The first thing I could think of when I saw this book was, I love the cover. And, well, the cover is neat. So I proceeded to read the blurb and all the right things caught my eyes. This book, like many others, started off a little slow for me, but eventually is started to get more into the action of the plot.

Calvin Newsome is your above average man who seems to have one of those hearts that really reaches out towards others. He is caring, and a little too easy going on people. Too much for his own good. I guess I kind of liked that about him. I mean, how often do you see a character who is so whiling to do anything to make other peoples lives easier? So his life is just like everyone else's (sprinkled with a few childhood problems), but that all changes when he is recruited by an agency. The Agency of Influence, a group of people who want to do those little deeds that will help ordinary people who are going through hard times.

I found the idea of such an organisation very interesting and original, but there was one aspect of it that threw me in a flurry of questions. The change machine. It is a machine that can give you the power to change into anyone you like. The thing that got me was that on some occasions, when Calvin needed to change into someone, he chose really famous people. Now, how does that really work out? I mean, so I'm at a store, and Oprah just walks in... A little bit unreasonable if you ask me. But the whole change machine didn't throw me off course or anything.

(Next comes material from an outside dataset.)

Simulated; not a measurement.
{"formula": "Mg2SeS", "space_group": "P-4m2", "property": "piezoelectric response", "method": {"name": "r²SCAN, from the Berry phases and stresses of strained cells, the Born charges and the vibrations at Γ, at 0 K", "program": "dft", "known_error": "In our tests of r²SCAN on three crystals like wurtzite, d₃₃ was 2 to 20% from the measured one, and a soft crystal's coefficients, or those whose electrons' and atoms' parts largely cancel, can be much further off."}, "notes": ["The coefficients are the independent ones of one domain, in Voigt's notation, with x along a and y in the plane of a and b. e is for a held strain, and d for a free crystal. Both change sign in the inverted crystal.", "The remaining notes are on the crystal's structure and ground state.", "The gap in r²SCAN is typically 20 to 30% too narrow, by our tests."], "values": {"largest_longitudinal_e_C_per_m2": 0.3, "largest_longitudinal_d_pC_per_N": 5.3, "largest_shear_d_pC_per_N": 9.1, "size_of_hydrostatic_d_pC_per_N": 0.0, "largest_longitudinal_g_mV_m_per_N": 87.8, "largest_thickness_coupling_k2_percent": 1.7, "largest_shear_thickness_coupling_k2_percent": 4.0, "largest_clamped_film_e31f_C_per_m2": 0.27, "largest_harvesting_figure_GPa": 1.2, "e_C_per_m2": {"e15": 0.26, "e31": 0.26}, "d_pC_per_N": {"d15": 9.1, "d31": 4.5}, "elastic_constants_GPa": {"C11": 87.3, "C12": 29.3, "C13": 47.4, "C33": 68.0, "C44": 28.4, "C66": 11.0}}, "structure": {"cell": {"a": 4.106, "c": 5.797}, "sites": [["Mg", "2g", 0, 0.5, 0.2627], ["Se", "1a", 0, 0, 0], ["S", "1c", 0.5, 0.5, 0.5]], "relaxed_in": "r²SCAN", "starting_structure": "a calculated one from the Materials Project"}, "ground_state": {"method": "r²SCAN", "program": "dft", "energy_above_hull_meV_per_atom": 26, "magnetic_order": "none"}, "notes_on_the_results": {"notes": ["The longitudinal e is largest in size along (x, y, z) = (0.82, 0.00, 0.58), at +0.30 C/m². Of that, −0.48 comes from the electrons with the atoms held, and +0.78 from the atoms' shifts.", "A plate's most nearly longitudinal thickness vibration has a coupling k² of up to 1.7%, with the plate's normal along (x, y, z) = (0.81, 0.00, 0.58). Along it, the static permittivity with the cell held is 6.5, and the stiffness against stretching is 93 GPa. A shear thickness vibration's k² is up to 4.0%, with the normal along (x, y, z) = (0.50, 0.50, 0.71). Its motion is along (x, y, z) = (0.71, −0.71, 0.00), with an e of 0.26 C/m² in size and a stiffness at zero field of 28.7 GPa. The static permittivity along that normal is 6.5.", "In a film that its substrate holds in the plane, the transverse coefficient e₃₁,f, which is the charge on its faces for a stretch in the plane, is up to 0.27 C/m² in size, with the film's normal along (x, y, z) = (0.82, 0.00, 0.58). With that normal, e₃₁,f is −0.27 C/m² for a stretch along (x, y, z) = (0.00, 1.00, 0.00), against −0.26 for one across that. Of the −0.27, +0.42 comes from the electrons with the atoms held, and −0.69 from the atoms' shifts, to which the vibration at 311 cm⁻¹ (55% Mg and 43% S, by kinetic energy) gives −0.35. The harvesting figure e₃₁,f²/ε is up to 1.2 GPa, with the normal along (x, y, z) = (0.82, 0.00, 0.58), where the film's relative permittivity is 6.6.", "In size, the largest longitudinal d is 5.3 pC/N, along (x, y, z) = (0.82, 0.00, 0.58). The largest voltage coefficient g of a plate with electrodes on its faces, which is d over the free crystal's permittivity, both along its normal, is 87.8 mV m/N, along (x, y, z) = (0.82, 0.00, 0.58). The largest shear coefficient of any cut is 9.1 pC/N in size, with the field along c, and the shear in the plane normal to the field. The crystal isn't polar, so an equal pressure on all sides gives no polarisation."]}, "run_times": {"this_property": ["r²SCAN DFPT Γ-point phonons, permittivity and Born charges with their ground state (4 atoms, 96 k-points, further k-points of its own for the field's response): 31 s on 4 vCPUs (Intel Xeon 6975P-C).", "r²SCAN single point with Berry-phase polarisation, 5 runs (4 atoms, 180 k-points): 4 to 9 s each on 4 vCPUs, summing to 32 s.", "Together these used 4.2 vCPU-minutes."]}}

I really liked Calvin's other job. Match making. The thing that I liked about it in particular was how he was willing to help a teenage boy while in the midst of a crisis. That was really touching.

All in all, I believe this book has a lot of potential, but I couldn't find it in myself to add an extra two stars to the three. The plot, in my opinion, just didn't seem... fiction enough. There were too many real life connections. The way the characters talked didn't seem I don't know, fluent enough for me. But everyone has their own opinion. I just happen to like a more fantasy/sci-fi kind of thing. Overall, though, for a first novel, it was well done.